I heard the bell toll on thy burial day,

I saw the hearse that bore thee slow away,

and turning from my nursery window, drew,

a long, long sigh, and wept a last adieu!

William’s father sent him to boarding school after his mother’s death, where, for years, he was cruelly bullied. His fiancée’s father later forbade the marriage after a two-year engagement. He suffered repeated episodes of deep depression and wrote, “I was struck with such a dejection of spirits, as none but they who have felt the same, can have the least conception of. Day and night I was upon the rack, lying down in horror, and rising up in despair.”

At age 31, he suffered a severe mental breakdown and three times attempted suicide. Committed to a psychiatric facility, he met an evangelical Christian who shared the gospel with him. God wonderfully saved him, and he experienced real, glorious change. But it was not the end of his darkness.

He underwent at least four more episodes of deep depression and, shortly before his death, he said, “I feel unutterable despair.” This was the same William—William Cowper—who gave us such glorious hymns as “There is a Fountain Filled with Blood” and “God Moves in a Mysterious Way.” He believed the gospel, yet battled deep darkness.

Job could relate. After suffering unimaginable loss, as recorded in the opening two chapters, he finally broke silence in chapter 3. In doing so, he uttered one of the deepest lamentations in all of Scripture. Job’s lament in this chapter unveils the folly of happy-clappy, triumphalistic Christianity. The same man who glorious declared, “The LORD gave, and the LORD has taken away; blessed be the name of the LORD” (1:21) and asked, “Shall we receive good from God, and shall we not receive evil?” (2:10) also cursed the day of his birth and wished he had never been born.

Christopher Ash highlights two key aspects of Job’s lament, which help us to understand the utter darkness that consumed him.

First, in his darkness, Job could only look back. In this chapter, there is no forward looking—no future hope. He could only lament all the affliction that had befallen him.

Second, in his darkness, Job could find no rest. Unlike some of the other chapters in this book, Job could not seem to find any glimmer of hope in his darkness. His lament does not end with a glorious, Habakkuk-like cry of faith. It’s all restless darkness. But it is deeply honest.

As we reflect on Job’s bitter lament, we should pause to consider at least four important truths.

First, we must recognise that genuine believers may go through times of desperate depression. No one would call Job’s faith into question despite his darkness. We must be careful of questioning a person’s profession to faith because they experience deep darkness.

Second, affliction is no sure evidence that someone is not a believer, or that they have somehow sinned against God despite their belief.

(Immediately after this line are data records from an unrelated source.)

In-terminated InP(001)/HfO₂ heterostructure, model's 2 Hf atoms bonded to five O in the amorphous HfO2 in a stack by PBEsol on HSE06 geometries (remark: atoms' shifts narrowly missed their lab check; one small model of the interface; the frozen core made Hf's shifts 21% too large in test molecules) → average initial-state hafnium 4f core-level binding energy shift with respect to the mean line position within the amorphous HfO₂ -0.12 eV, lowest initial-state Hf 4f BE shift with respect to the average line position inside the a-HfO₂ -0.23 eV, highest initial-state contribution to the hafnium 4f binding-energy shift relative to the mean line inside the a-HfO₂ -0.01 eV
BAs (boron arsenide) [F4̄3m], in tension along [110], other stresses relaxed by RPBE (remark: the same calculation in r2SCAN missed its lab check) → ideal tensile strength (first maximum of the true stress) 29.7 GPa
Si vacancy with added 3 H near the interface of HfO2/SiO2 on Si0.75Ge0.25(001) strained to Si, 3.1 Å into the Si0.75Ge0.25 from interface 1, the upper (001) face of Si0.75Ge0.25 against SiO2 by TASK (remark: one site in one model; shallow levels aren't counted) → charge state with minimum formation energy at the Si₀.₇₅Ge₀.₂₅ VBM 0.00 e, q(EF = E_CBM), Si₀.₇₅Ge₀.₂₅ -1 e
AlN(0001) with 3/4 ML NH₂ and 1/4 ML NH₃ on the top-layer Al atoms, reaction N-H* + Ru(dmbd)(CO)3 → N-Ru(CO)3(dmbd·H)* (Ru(dmbd)(CO)3 = tricarbonyl(2,3-dimethylbutadiene)ruthenium), 1.00 nm² cell by r2SCAN+rVV10 (remark: not checked against measurements; includes a surface proton's move; the polar slab has an unscreened field) → reaction energy before product desorption, relative to the separated reactants 1.79 eV
Σ11 (113)[1-10] symmetric tilt grain boundary in L12 Al3Sc by r2SCAN (remark: not checked against measurements) → work of separation of the interface 2.57 J/m^2
oxygen vacancy in amorphous In–Ga–O (In:Ga = 1:2), 180-atom sample no. 4, Fermi level at the conduction band minimum, against ½O2 by r2SCAN (remark: a learned potential made the glass; not checked against measurements; corrected for the glass's own relaxation) → formation plus migration energy for long-range diffusion, from the lowest-energy site, charge state +2 3.33 eV
the reaction IrCp(CO)2* → Ir(CO)2* + (Cp)* on Ir(211) by harmonic transition-state theory on rev-vdW-DF2 (remark: this method missed its lab check on barriers; the barrier may be too low, as DFT didn't follow the whole path; it probably has a faster way to split; an earlier saddle may be higher) → lg(k_rev/s⁻¹) at 300 °C, site-normalised, unit coverages 5.7, log10 of the probability of reaction per surface impingement from the gas at 300 °C 0.0
pristine copper (111) surface, one impact of a neutral 25 eV O atom, incident along the normal, aimed at a point 0.1 Å from the highest Cu atom, on a line that passes 0.10 Å from Cu at the top and 1.36 Å from Cu 2.1 Å below the top, slab at 0 K, depths below the host's highest atom, negative above it by r2SCAN molecular dynamics (remark: one trajectory, not a mean) → E_kin of the projectile at 0.5 fs 24.65 eV, E_kin of the projectile at 4.1 fs 26.26 eV, E_kin of the projectile at 7.6 fs 27.59 eV, E_kin of the projectile at 12.2 fs 0.77 eV, E_kin of the projectile at 13.5 fs 3.23 eV, E_kin of the projectile at 19.1 fs 11.00 eV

Job was a blameless believer who experienced suffering beyond what most of us can imagine. It is possible for a believer, who has not sinned, to face utter dereliction from God’s hand.

Third, be prepared that your close walk with Christ may result in you walking through times of deep darkness—perhaps even deeper than if you had compromised in your walk with him. It was because Job was so upright that he faced such affliction.

Fourth, learn from Job’s affliction how to weep with those who weep. It is a sad reality, which has been noted by many, that Job’s friends were at their best in 2:11–13—when they were silent. Their folly begins to unfold in chapter 4. Often, people who are in deep despair don’t need our words of wisdom as much as they need to know that we mourn with them.

As you reflect on Job 3 this morning, ask God to help you learn these lessons, so that you will not condemn those who suffer affliction but, prepared to face affliction yourself, will learn to weep with those who weep.